Winnipeg, MAN. — On May 9, 2011, Coffee for Peace exported their first shipment of coffee beans to Canada.

Coffee for Peace (CFP) is the initiative of Joji Pantoja who with her husband Daniel, is a Mennonite Church Canada worker in the Philippines through their ministry, Peacebuilders Community Inc.  CFP sells organically cultivated, locally grown and roasted coffee beans for fair-trade prices, and operates a small street-front café where coffee brewed from those beans is served.

Level Ground Trading, a company founded by four Canadian families to help improve the lives of disadvantaged producers, will ship the beans to Canada. They will then be sold through Ten Thousand Villages, a non-profit Fair Trade Organization and a program of Mennonite Central Committee.

The coffee beans were grown by the B’lann First Nation in Mount Matutum region of Mindanao.
Pastor Marcy Buan, the spiritual leader of the B’lann, expressed his joy about the shipment of coffee beans in a story on the CFP Facebook page. “I may not be able to go to Canada, but our high quality coffee will be enjoyed by our Canadian brothers and sisters,” he said through translators.

Pastor Buan thanked Canadians on behalf of the B’lann for treating their coffee growers justly through fair trade.

The Facebook entry stated that “CFP is committed to advancing Fair Trade, not just for marketing purposes, but to really see genuine justice and peace among the coffee farmers in the Philippines, especially the Indigenous People – whom CFP regards as the First Nations in this archipelago.”

By adhering to fair trade principles that create sustainable opportunities for economically disadvantaged producers, CFP helps to alleviate poverty. Producers have the opportunity to strengthen management skills and find access to new markets. Fair prices enable socially just and environmentally sound production.

On May 30, 2011, those very principles helped CFP to win first place in the Business in Development (BiD) Challenge in the category for businesses with an impact on the bottom of the (societal ) pyramid.
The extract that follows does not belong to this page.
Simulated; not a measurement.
{"material": "amorphous Nb₀.₈Sr₀.₂O₁.₆N₀.₄ on GaN", "family": "amorphous insulators on GaN and silicon carbide", "design": {"channel": "GaN", "host": "Nb", "guest": "Sr", "share": 0.2, "nitrogen": 0.2}, "what": "one periodic stack of amorphous Nb₀.₈Sr₀.₂O₁.₆N₀.₄ and GaN(0001), with two interfaces", "formula": "Ga120Nb28Sr7H18N136O62", "method": "Quenched from the melt with the learned potential PET-MAD, and partly relaxed in r²SCAN with the channel's inner planes held. The barriers use this stack's line-up, HSE06 edges for the channel, and dielectric-dependent PBE0 edges for the vibrating glass. The channel is two mirrored halves, whose backs are capped with hydrogen and face each other across a gap.", "check_against_measurements": {"summary": "Barriers for holes were compared with 18 photoemission values from three groups, mostly of simple oxides on GaN. A change of insulator within one group's values was 0.63 eV off, against 1.03 eV for predicting no change, but among the metal oxides alone it was hardly better than predicting no change. Barriers for electrons failed the same check (1.6 eV off, no better than no change), and oxynitrides, the interface's own dipole and the other properties are unchecked.", "properties": {"barrier for holes": {"bar": "missed, with an error in a change of 0.63 eV, where 0.5 was allowed and predicting no change gives 1.03", "least_change_taken_as_resolved": "0.65 eV"}}, "failed": {"barrier for electrons": "an error in a change of 1.63 eV, against a bar of 0.50 and 1.60 for predicting no change"}}, "known_limit": "Against 12 measured cases on GaN and SiC, ten of this method's conduction edges were within about 0.8 eV, as often high as low. MgO's was about 3 eV too low, and that of an oxide of Al and Ti 1.5 eV too high. So a change in the barrier for electrons between insulators was no better than predicting none.", "caveats": ["By our own rule, a cell is partly crystallised if its cations' strongest Bragg peak is over half a perfect crystal's. Glassy ones have 0.15 to 0.4 of it, and some lie between.", "The hybrid's gaps of these glasses can miss those of real films by about 2 eV either way. Silica's is 9.9 eV against a measured 8.9 (Afanas'ev and Stesmans, 2000), and MgO's barriers on GaN are 2.3 eV for holes and 0.1 for electrons, against a measured 1.2 and 2.8 (Supardan and colleagues, 2019)."], "quench_ps": 13.8, "partly_crystallised": false, "strongest_bragg_peak_of_the_cations": 0.257, "barriers_ev": {"electrons": 0.947, "holes": -0.026}, "r2scan_gap_at_one_k_point_ev": 1.94, "largest_force_left_ev_angstrom": 0.629, "structure_from_learned_potential": {"lattice_angstrom": [[9.567, 5.524, 0.0], [-9.567, 5.524, 0.0], [0.0, 0.0, 48.27]], "sites_fractional": [["Ga", 0.0003, 0.5026, 0.5746], ["Ga", 0.168, 0.8429, 0.5828], ["Ga", 0.0023, 0.0057, 0.5789], ["Ga", 0.1706,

The BiD Challenge is sponsored by Philippines Business for Social Progress and Citi Bank.

SIDEBAR: Mennonite Church Canada workers win business award for ministry

On May 30, 2011 Coffee for Peace (CFB) won a first place award in the Business in Development (BiD) Challenge under the category for businesses with an impact on the bottom of the (societal) pyramid. The principles of faith guiding CFP helped them do it.

Coffee for Peace is the initiative of Joji Pantoja, who with her husband Daniel is a Mennonite Church Canada worker to the Philippines through their ministry, Peacebuilders Community Inc.  The Pantojas believe fair and just business operations of all kinds are needed in peace building work. For true and lasting peace to take root, harmony must be established at four levels; harmony with the Creator (spiritual transformation), harmony with self (psycho-social transformation), harmony with others (socio-political transformation), and harmony with Creation (economic-ecological transformation).
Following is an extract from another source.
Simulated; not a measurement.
{"material": "R-3c TeO₃(10-11) on R-3m Ba₂PCl(10-14)", "family": "junctions of semiconductors and insulators", "design": {"substrate": "Ba2PCl", "film": "TeO3", "fit": 1}, "method": "One abrupt interface between two stoichiometric slabs in vacuum, at 0 K, with the film strained to the substrate. Indices are on the axes of each space group's standard setting. Each crystal was relaxed beforehand in r²SCAN+rVV10 in VASP. The learned potential PET-MAD ranked its faces and endings, and with D3 chose the arrangement, and but for magnetic metals and some other magnets set the film's thinning and inner displacements and each slab's far face, which DFT holds as they are. r²SCAN+rVV10 in our DFT code (PAW, 480 eV, dipole correction) relaxed up to 6 Å on each side of the interface, and the same atoms of each slab alone, for up to three pairs of endings. The values are those of the pair with the highest work of separation less the cost of its two cuts, which is the potential's less what the bare slabs gain in DFT. Band edges are those of the unstrained bulk crystals in HSE06, plus any spin–orbit shift from r²SCAN in VASP, lined up by the atoms' potentials in each slab's middle, and followed to the interface along any field there.", "check_against_measurements": {"summary": "The valence offsets were compared with published measurements on 103 pairs, whatever face was measured, and the conduction offsets on 40, many of them derived from measured gaps. They were 0.91 and 0.93 eV off (root mean square). Half of the valence offsets were within 0.38 eV, but 19 missed by over 1 eV, and the worst by 3.9 eV. Sorted afterwards, those with a face that is said to be made neutral by a partly filled plane, or with a warning of a field, did no better than predicting no change, and those with a gap of over 6 eV were about 1.2 eV off. The work and the dipole are unchecked. About a fifth of the library was added after this comparison: most of its magnets, ordered alloys and semimetals, every crystal of over 24 atoms, and those with Pr, Nd or a noble gas.", "properties": {"valence offset": {"bar": "missed, with a mean error in a change of 0.92 eV, against a bar of 0.35 and 1.76 for predicting no change", "least_change_taken_as_resolved": "0.95 eV"}, "conduction offset": {"bar": "missed, with a mean error in a change of 0.70 eV, against a bar of 0.35 and 1.42 for predicting no change", "least_change_taken_as_resolved": "0.95 eV"}}}, "known_limit": "Our DFT code often warns that a k-mesh, which is shifted off Γ, lacks the crystal's symmetry. For 107 bulk crystals with that warning, the HSE06 gaps were within 0.1 eV of VASP's. Its effect on the slabs is untested.", "warnings": ["Nothing tests how far the two crystals would react in time, or whether this interface could be grown. Other faces, endings or oxygen contents can give very different values."], "caution": "Some of these results are doubtful; see the notes after them.", "substrate": {"formula": "Ba2PCl", "space_group": "R-3m", "lattice_lengths_A": [4.645, 4.645, 22.327], "face": "(10-14)", "cells_in_the_ending": 1, "outer_planes_before_relaxing": "Ba₂PCl, Ba₂PCl at 3.4 Å", "on_the_relaxed_bare_face": "each element's outermost atom lies at a depth of 0.0 Å for Ba, 0.1 Å for Cl and 0.1 Å for P", "hse06_gap_eV": 1.82, "r2scan_rvv10_gap_without_spin_orbit_coupling_eV": 1.33, "spin_orbit_coupling_included": true, "bare_ionisation_energy_eV": 3.66, "bare_electron_affinity_eV": 1.84}, "film": {"formula": "TeO3", "space_group": "R-3c", "lattice_lengths_A": [4.883, 4.883, 13.041], "face": "(10-11)", "cells_in_the_ending": 2, "outer_planes_before_relaxing": "O, O₂ at 0.6 Å, Te₂ at 1.0 Å, O₂ at 1.4 Å", "on_the_relaxed_bare_face": "each element's outermost atom lies at a depth of 0.0 Å for O and 1.5 Å for Te", "note": "The lattice lengths are the unstrained crystal's, and the bare levels the strained film's.", "hse06_gap_eV": 3.15, "r2scan_rvv10_gap_without_spin_orbit_coupling_eV": 2.13, "spin_orbit_coupling_included": true, "bare_ionisation_energy_eV": 10.98, "bare_electron_affinity_eV": 7.83}, "fit": "2 cells of TeO₃(10-11) on 1 of Ba₂PCl(10-14), with [1-210] along [1-210], in 42.6 Å² and 100 atoms; the film is strained by +0.4% and −4.9% in the plane and +1.7% along its normal", "values": {"valence_offset_eV": -3.22, "conduction_offset_eV": -1.89, "work_of_separation_J_per_m2": 5.53, "shortest_distance_across_A": 1.57, "interface_dipole_eV": 4.1, "alignment": "a broken gap (type III), with the lower conduction edge in TeO₃ and the higher valence edge in Ba₂PCl"}, "standard_errors": {"valence_offset_eV": 0.2, "conduction_offset_eV": 0.2, "interface_dipole_eV": 0.2}, "definitions": {"valence_offset_eV": "The film's valence edge less the substrate's.", "conduction_offset_eV": "The film's conduction edge less the substrate's.", "work_of_separation_J_per_m2": "The energy to part the interface into two relaxed slabs, with the film still strained.", "shortest_distance_across_A": "The shortest distance between an atom of the substrate and one of the film.", "interface_dipole_eV": "How far joining raises the film's levels against the substrate's, from where a common vacuum level puts them.", "standard_errors": "Rough allowances for tied endings, a field in a slab, charge in r²SCAN's bands or a semimetal's gap on the k-mesh. They aren't statistical, and leave out the method's own error."}, "search": ["the learned potential PET-MAD, with D3's dispersion, relaxed 32 placings, and has a work of separation of 4.65 J/m² for this one", "Ba₂PCl ends, before relaxing and in one cell of its face, in Ba₂PCl, Ba₂PCl at 3.4 Å", "TeO₃(10-11) is made neutral by a partly filled outer plane, and ends, before relaxing and in 2 cells of its face, in O, O₂ at 0.6 Å, Te₂ at 1.0 Å, O₂ at 1.4 Å"], "other_endings": [], "bonding": "shortest distance across 1.57 Å (O–P, the film's atom first); contacts within 1.17 times their covalent radii and 0.7 Å of both atoms' shortest: O–P 7.0 per nm² at 1.57–1.74 Å, O–Ba 11.7 per nm² at 2.50–3.06 Å", "structure": {"cell_A": [[4.645, 0.0, 0.0], [0.0, 9.173, 0.0], [0.0, 0.0, 53.76]], "symbols": "Ba P Cl Ba Ba P Cl Ba Ba P Cl Ba Ba P Cl Ba Ba P Cl Ba Ba P Cl Ba Ba P Cl Ba O O O Te Te O O O O O O Te Te O O O O O O Te Te O O O O O O Te Te O O O O O O Te Te O O O O O O Te Te O O O O O O Te Te O O O O O O Te Te O O O O O O Te Te O O O", "substrate_atoms": 28, "positions_from_the_learned_potential_A": [[2.32, 2.25, 6.5], [4.64, 4.26, 6.62], [0.0, 8.94, 6.6], [2.32, 6.43, 6.68], [4.64, 4.47, 9.72], [2.32, 6.61, 9.81], [2.32, 2.02, 9.77], [0.0, 8.75, 9.92], [2.32, 6.79, 12.98], [0.0, 8.94, 13.08], [0.0, 4.35, 13.08], [2.32, 1.92, 13.19], [0.0, 9.14, 16.25], [2.32, 2.12, 16.35], [2.32, 6.71, 16.35], [4.64, 4.27, 16.45], [2.32, 2.32, 19.51], [0.0, 4.47, 19.61], [0.0, 9.06, 19.61], [2.32, 6.62, 19.71], [4.64, 4.59, 22.76], [2.31, 6.8, 22.96], [2.31, 2.1, 22.73], [4.63, 8.89, 22.96], [2.29, 6.58, 26.3], [4.53, 0.18, 26.18], [0.0, 4.27, 25.83], [2.09, 2.58, 27.53], [0.18, 1.81, 47.26], [1.0, 8.34, 46.93], [4.34, 2.98, 47.01], [4.49, 0.13, 45.93], [1.99, 4.59, 45.87], [2.82, 1.12, 45.51], [0.45, 5.65, 45.59], [3.63, 7.76, 45.03], [1.31, 3.12, 44.93], [0.53, 0.7, 44.23], [2.81, 5.3, 44.31], [4.37, 6.38, 43.88], [2.1, 1.72, 43.82], [1.27, 7.41, 43.49], [3.61, 2.83, 43.48], [2.85, 0.27, 42.85], [0.46, 4.89, 42.91], [3.58, 6.97, 42.26], [1.28, 2.41, 42.24], [2.05, 8.03, 41.79], [4.37, 3.46, 41.8], [0.52, 9.09, 41.42], [2.83, 4.5, 41.41], [1.34, 6.6, 40.78], [3.66, 2.01, 40.78], [2.84, 8.66, 40.18], [0.52, 4.08, 40.18], [2.04, 5.12, 39.75], [4.36, 0.54, 39.75], [3.55, 6.17, 39.32], [1.23, 1.58, 39.32], [0.41, 8.24, 38.73], [2.73, 3.65, 38.73], [1.23, 5.71, 38.14], [3.55, 1.13, 38.14], [4.36, 6.76, 37.71], [2.04, 2.18, 37.71], [2.84, 7.81, 37.28], [0.52, 3.22, 37.28], [3.66, 5.29, 36.69], [1.34, 0.7, 36.69], [0.52, 7.35, 36.09], [2.84, 2.77, 36.09], [4.36, 3.82, 35.66], [2.04, 8.4, 35.66], [1.23, 4.86, 35.23], [3.55, 0.28, 35.23], [2.73, 6.93, 34.64], [0.41, 2.34, 34.64], [3.57, 4.42, 33.98], [1.24, 9.02, 33.99], [2.03, 5.47, 33.64], [4.36, 0.92, 33.62], [0.47, 6.52, 33.22], [2.82, 1.97, 33.09], [1.25, 4.09, 32.51], [3.56, 8.67, 32.51], [2.77, 6.11, 31.93], [0.49, 1.53, 31.92], [1.99, 2.65, 31.51], [4.32, 7.17, 31.65], [3.51, 3.72, 30.97], [1.27, 8.25, 31.28], [0.44, 5.89, 30.36], [2.81, 1.21, 30.22], [1.16, 3.1, 29.87], [3.61, 7.81, 29.84], [4.22, 4.5, 29.36], [2.01, 8.78, 29.65], [2.63, 5.18, 28.47], [4.41, 1.18, 27.38], [4.6, 7.87, 26.66]], "relaxed_positions_A": [[2.32, 2.25, 6.5], [4.64, 4.26, 6.62], [0.0, 8.94, 6.6], [2.32, 6.43, 6.68], [4.64, 4.47, 9.72], [2.32, 6.61, 9.81], [2.32, 2.02, 9.77], [0.0, 8.75, 9.92], [2.32, 6.79, 12.98], [0.0, 8.94, 13.08], [0.0, 4.35, 13.08], [2.32, 1.92, 13.19], [0.0, 9.14, 16.25], [2.32, 2.12, 16.35], [2.32, 6.71, 16.35], [4.64, 4.27, 16.45], [2.32, 2.32, 19.51], [0.0, 4.47, 19.61], [0.0, 9.06, 19.61], [2.32, 6.62, 19.71], [4.52, 4.81, 22.75], [2.18, 6.97, 22.82], [2.18, 2.28, 22.89], [4.48, 9.0, 23.04], [2.18, 6.15, 27.44], [4.2, -0.41, 26.74], [-0.02, 4.41, 25.72], [1.99, 2.09, 26.15], [0.44, 1.57, 47.22], [1.26, 8.1, 46.89], [4.59, 2.74, 46.97], [4.74, -0.11, 45.89], [2.24, 4.35, 45.83], [3.07, 0.88, 45.48], [0.71, 5.41, 45.56], [3.89, 7.52, 44.99], [1.56, 2.88, 44.89], [0.78, 0.46, 44.2], [3.06, 5.06, 44.28], [4.62, 6.14, 43.85], [2.35, 1.48, 43.78], [1.53, 7.17, 43.46], [3.86, 2.59, 43.45], [3.1, 0.03, 42.81], [0.71, 4.65, 42.87], [3.83, 6.73, 42.22], [1.54, 2.17, 42.2], [2.3, 7.79, 41.76], [4.63, 3.22, 41.77], [0.77, 8.85, 41.38], [3.08, 4.26, 41.38], [1.59, 6.36, 40.74], [3.92, 1.77, 40.74], [3.1, 8.42, 40.15], [0.77, 3.84, 40.15], [2.29, 4.88, 39.72], [4.61, 0.3, 39.72], [3.8, 5.93, 39.29], [1.48, 1.34, 39.29], [0.66, 8.0, 38.69], [2.98, 3.41, 38.69], [1.48, 5.47, 38.1], [3.8, 0.89, 38.1], [4.61, 6.52, 37.67], [2.29, 1.94, 37.67], [3.09, 7.57, 37.24], [0.77, 2.98, 37.24], [3.92, 5.05, 36.65], [1.59, 0.46, 36.65], [0.77, 7.11, 36.06], [3.1, 2.53, 36.06], [4.61, 3.58, 35.63], [2.29, 8.16, 35.63], [1.48, 4.62, 35.2], [3.8, 0.04, 35.2], [2.98, 6.69, 34.6], [0.66, 2.1, 34.6], [3.8, 4.23, 33.98], [1.48, 8.76, 34.0], [2.25, 5.26, 33.58], [4.63, 0.66, 33.58], [0.69, 6.26, 33.13], [3.19, 1.82, 33.13], [1.54, 3.84, 32.48], [3.84, 8.39, 32.54], [2.96, 5.98, 31.89], [0.95, 1.12, 32.01], [2.36, 2.4, 31.51], [4.51, 6.94, 31.51], [3.68, 3.61, 30.8], [2.97, 7.58, 29.67], [0.06, 5.38, 29.0], [3.33, 0.96, 30.58], [1.37, 2.52, 29.96], [3.46, 9.77, 27.95], [4.29, 3.57, 28.92], [2.18, 9.24, 29.36], [2.62, 3.76, 28.0], [4.19, 0.67, 25.59], [5.7, 8.75, 27.21]], "largest_force_eV_per_A": 0.049}, "notes_on_the_results": {"warnings": ["The slab of Ba₂PCl carries a field, by which its levels are put 0.12 eV higher at the interface than in its middle. The values are less sure for that.", "Alone, the slab of TeO₃ carries a field, by which its bare levels were moved 0.38 eV.", "Alone, the slab of TeO₃ has states deep in its gap, as a face that isn't fully reconstructed does. Its bare levels, the dipole and the work may therefore be far from a real surface's, and so may the line-up where the crystals hardly bond.", "In r²SCAN's narrower gaps the two crystals' bands overlap, so charge that passes between them may make the offsets too small.", "The joined cell has rearranged, moving an atom of Ba in Ba₂PCl by 1.7 Å and an atom of O in TeO₃ by 3.7 Å, and another search could end elsewhere.", "The crystals have begun to react or mix, and the values include that. These atoms have lost at least half of their shortest bonds to their own crystal, and are bonded to the other: 2 O of TeO₃ (from Te to Ba) and 2 O of TeO₃ (from Te to P).", "Alone, the slab of TeO₃ has rearranged, moving an atom of O by 1.7 Å. Its bare levels are that slab's, and the work is measured against it."]}, "run_times": ["structure search with the learned potential PET-MAD and D3 (100 atoms): 410 s on 16 vCPUs (AMD EPYC).", "r²SCAN+rVV10 potentials and edges of a bulk crystal in our DFT code, 2 runs (4 to 8 atoms): 6 to 7 s each on 16 vCPUs (AMD EPYC, Intel Xeon).", "HSE06 band edges of a bulk crystal in our DFT code, 2 runs (4 to 8 atoms): 11 to 13 s each on 16 vCPUs (AMD EPYC, Intel Xeon).", "r²SCAN+rVV10 relaxation of a slab in our DFT code, 4 runs (28 to 100 atoms): 26 to 666 s each on 16 vCPUs (AMD EPYC).", "r²SCAN+rVV10 single point of a slab in our DFT code, 3 runs (28 to 100 atoms): 14 to 125 s each on 16 vCPUs (AMD EPYC)."]}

CFP encourages economic-ecological transformation through organically cultivated, locally grown and roasted coffee beans that are sold for fair-trade prices, providing a sustainable income for local farmers. Operation of a small street-front café in Davao selling coffee brewed from those beans generates further employment. These forms of economic stability help to provide a foundation for harmony to take root in each of the other three facets of peacebuilding.

A percentage of all CFP profits helps to support the peace and reconciliation work of Peacebuilders Community Inc.

The BiD Challenge is sponsored by Philippines Business for Social Progress and Citi Bank.